In randomized controlled trials, conventional regression adjustment suffers from finite-sample bias under small samples, leading to unstable estimation and inaccurate inference. To address this, we propose LOORA (Leave-One-Out Regression Adjustment): it eliminates the finite-sample bias of regression-adjusted estimators via leave-one-out cross-validation—achieving unbiasedness in small samples for the first time; incorporates ridge regularization to enhance stability and precision; derives an exact finite-sample variance expression; and constructs a two-stage asymptotic variance estimator to ensure nominal coverage of confidence intervals. Theoretically, LOORA retains asymptotic efficiency. Empirically, it substantially reduces bias, achieves superior coverage probability, and demonstrates strong robustness and improved inferential performance under realistic potential outcome distributions.

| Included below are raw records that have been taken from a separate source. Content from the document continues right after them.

Approximate values from a learned model for materials that may not exist (not simulated directly)

At the ML-r2SCAN with hybrid band edges level, an amorphous Zr0.4Ti0.6O2/germanium stack (remark: a learned potential made the glass; this method failed a lab check) shows a conduction band offset (CBO, Ti0.6Zr0.4O2 relative to Ge) of 1.37 eV.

Estimates, from a fitted model

Columns: ML-estimated bandgap [eV]; ML-estimated incompressibility [gigapascals]; ML-estimated T_m [K]; ML-estimated highest Γ-point phonon frequency [cm-1]
Ba0.01Sr5.99SSe5 (space group C2/m), 3.72, 48.1, 2200, 190
Be2EuSb2, 0.59, 51, 1500, 430
Fe2O12P3Pr, 2.64, 89, 1400, 1200
Fe2BiAgO5, 1.85, 122, 1400, 670
CuIn0.87Al0.13S2, 1.62, 71, 1300, 410
Bi21In19Pb4S68Tl8, 1.34, 39.0, 1000, 320
MgNa2O7Ta2 (space group Cmcm), 4.23, 121, 1700, 880
CsPb0.4Sn0.6I3, 1.31, 14.6, 780, 110
Cd0.19Zn0.81Se, 2.38, 61, 1600, 230
Cl6Hg3S2Sn, 3.16, 18.2, 600, 390
SnSb0.3Bi1.7Te4, 0.21, 34.3, 850, 150
AgGa0.65In0.35Se2, 1.58, 48.8, 1100, 250
AgCl3INaRb2, 3.63, 18.8, 720, 230
Ge0.273Sn0.641Mn0.086Te0.9S0.1, 0.49, 34.0, 790, 200
Al1.92Fe0.08O3, 4.79, 227, 2100, 840
Ca5O16Sn3Ta2, 4.30, 157, 2300, 800
Na0.74Sr2.26CdSb2, 0.84, 35.6, 1300, 180
tellurium tetrabromide, 2.41, 10.4, 450, 230
NaCd0.98Zn0.02P, 1.14, 45.9, 1100, 260
OPdSe, 1.08, 56, 1000, 550
In0.99Ga0.01P, 1.39, 69, 1300, 320
AsCaK, 1.27, 28.7, 1400, 220
BaGdBr0.02Cl4.98, 5.85, 35.9, 990, 250
CsKZnSn3Se8 (space group P212121), 2.05, 17.8, 920, 270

At the ML-r²SCAN level, the WBa₂O₅ (001) surface (C2) shows a mean in-plane tensile surface stress of 0.45 N/m.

Machine-learning estimates for possibly hypothetical materials (not simulated directly).

Compound; Space group; Functional; Result
Sr6Co5O15; C2; ML-r2SCAN+U and HSE06; highest polar longitudinal frequency 712 cm-1
Sc6Ru5Ir; Immm; ML-r2SCAN meta-GGA; reflectance (550 nm) 40 %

# Neural-network predictions for materials that may not exist (not first-principles results)

LuBO3 in Imm2 / ML-HSE06 with spin-orbit coupling / estimated band gap E_g: 6.3 eV
tetragonal Sr2ZrCdW4O11 in I-4m2, no. 119 / ML-hybrid DFT (HSE06) / estimated band gap E_g: 1.7 eV
dittmarite-type NH4CoPO4·H2O / ML-hybrid DFT (HSE06) / estimated band gap E_g: 4.8 eV
KLaO2 in Cmcm / ML-hybrid DFT (HSE06) / estimated band gap E_g: 4.7 eV
orthorhombic Li2CaTiO4 in Pmn2_1, no. 31 / ML-hybrid DFT (HSE06) / estimated band gap E_g: 6.4 eV
tetragonal Na5Ca3F13 in I4/mmm, no. 139 / ML-hybrid DFT (HSE06) / estimated band gap E_g: 3.2 eV
monoclinic ordered HgSnSb1.5As0.5 in C2, no. 5 / ML-hybrid DFT (HSE06) / estimated band gap E_g: 0.0 eV
rhombohedral NaBiPdIrO6 in R3, no. 146 / ML-hybrid DFT (HSE06) / estimated band gap E_g: 0.8 eV
tetragonal ordered ZnTe0.5S0.5 in P-4m2, no. 115 / ML-DD-RSH-CAM with spin-orbit coupling / estimated band gap E_g: 2.1 eV
PuHBrCl in R3m / ML-hybrid DFT (HSE06) / estimated band gap E_g: 3.2 eV
tetragonal Li2ZrGeSe in P4/mmm, no. 123 / ML-hybrid DFT (HSE06) / estimated band gap E_g: 0.0 eV
monoclinic LaGd7Ga8O24 in Cc, no. 9 / ML-hybrid DFT (HSE06) / estimated band gap E_g: 5.8 eV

Approximate values from a learned model for materials that may not exist.

rhombohedral CrCl3(0001) grown on InSe(0001) (P63/mmc) by ML-r2SCAN+rVV10 (remark: this method failed a lab check) -> separation work 0.21 J m⁻²
chalcopyrite AgAlTe2(101) grown on sodalite-type Ca4Al6O13(100) by ML-r2SCAN+rVV10 (remark: this method failed a lab check) -> separation work 0.82 J m⁻²
monoclinic MgV2O6(001) grown on CsCl-type LiTl(110) by ML-r2SCAN+rVV10 (remark: this method failed a lab check) -> separation work 1.04 J m⁻²
P42/mnm TiO2(101) on Pm-3m BaZrO3(100) by ML-r2SCAN+rVV10 (remark: this method failed a lab check) -> separation work 1.65 J m⁻²
Pbcn MgTe2O5(110) on Fd-3m Si(111) by ML-r2SCAN+rVV10 (remark: this method failed a lab check) -> separation work 2.01 J m⁻²
trigonal Ta2C(10-10) grown on rhombohedral BaTiO3(11-20) by ML-r2SCAN+rVV10 (remark: this method failed a lab check) -> separation work 2.59 J m⁻²
tetragonal Ga2AsP(100) [zincblende (110)] grown on orthorhombic Ba2ZnAs2(010) by ML-r2SCAN+rVV10 (remark: this method failed a lab check) -> separation work 0.69 J m⁻²
trigonal CaCd2As2(0001) grown on trigonal GaPO4(10-12) by ML-r2SCAN+rVV10 (remark: this method failed a lab check) -> separation work 1.25 J m⁻²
ML estimates for possibly hypothetical materials (not calculations)

We ran ML-r2SCAN+rVV10 on monolayer BiOCl on Ru(11-20) and found that its unrelaxed work of separation is 0.9 J/m².

When the NbC(100)/GaSe monolayer contact is calculated with ML-r2SCAN+rVV10, the unrelaxed work of separation is 0.6 J/m².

* KTbS2 (10-14) (R-3m)/LaSeF (10-10) (P63/mmc) interface: ML-r2SCAN+rVV10 with HSE06 band edges (remark: 4f levels left out) VBM of the film relative to the substrate -0.08 eV
* ZrAs2Se6 [P42/m]: ML-r2SCAN+rVV10 average electron effective mass 0.63 m0
* a-Pd26Se74: ML-HSE (remark: a learned potential made the glass) predicted E_g (without band tails) 2.10 eV
* Pt2OS [P-4m2]: ML-r²SCAN mean κ_lat at 300 K with no phonon–isotope scattering (r2SCAN phonon BTE) 68 W/(m K)
* P5CdAs(111) [P4/m, no. 83]: an ML model of the study of adsorption in HSE06+D4 (starting from r2SCAN's structures) HSE06+D4 adsorption energy of hydrogen -0.32 eV
* HfMoN [P4/nmm]: ML-r²SCAN direction-averaged coefficient of linear thermal expansion (CLTE) at 300 K 5.8 ×10⁻⁶ K⁻¹
* a-Ge27Se58Te15: ML-r2SCAN+rVV10 (remark: a learned potential made the glass) formation energy E_f -0.14 eV atom⁻¹
* Ga4AsP3 [P-43m, no. 215], point defect Ge(As), in the growth that favours it most: ML-r2SCAN with HSE06 band edges (remark: further charges may be stable) defect formation enthalpy with the Fermi energy at midgap 0.17 eV
* YCoNi2 [R-3m, no. 166]: ML-r²SCAN predicted bandgap 0.00 eV
* Y4PdCu2Zn [R-3m, no. 166]: ML-PBEsol + SOC intrinsic resistivity at 300 K 30.1 μΩ-cm
* RhRu on amorphous Al2O3: ML-r²SCAN (remark: a learned potential made the glass) unrelaxed work of adhesion 1.48 J m-2
* a-In18S72Se10: ML-r2SCAN+D3 (remark: a learned potential made the glass) energy of formation -0.22 eV atom⁻¹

This article introduces a leave-one-out regression adjustment estimator (LOORA) for estimating average treatment effects in randomized controlled trials. The method removes the finite-sample bias of conventional regression adjustment and provides exact variance expressions for LOORA versions of the Horvitz-Thompson and difference-in-means estimators under simple and complete random assignment. Ridge regularization limits the influence of high-leverage observations, improving stability and precision in small samples. In large samples, LOORA attains the asymptotic efficiency of regression-adjusted estimator as characterized by Lin (2013, Annals of Applied Statistics), while remaining exactly unbiased. To construct confidence intervals, we rely on asymptotic variance estimates that treat the estimator as a two-step procedure, accounting for both the regression adjustment and the random assignment stages. Two within-subject experimental applications that provide realistic joint distributions of potential outcomes as ground truth show that LOORA eliminates substantial biases and achieves close-to-nominal confidence interval coverage.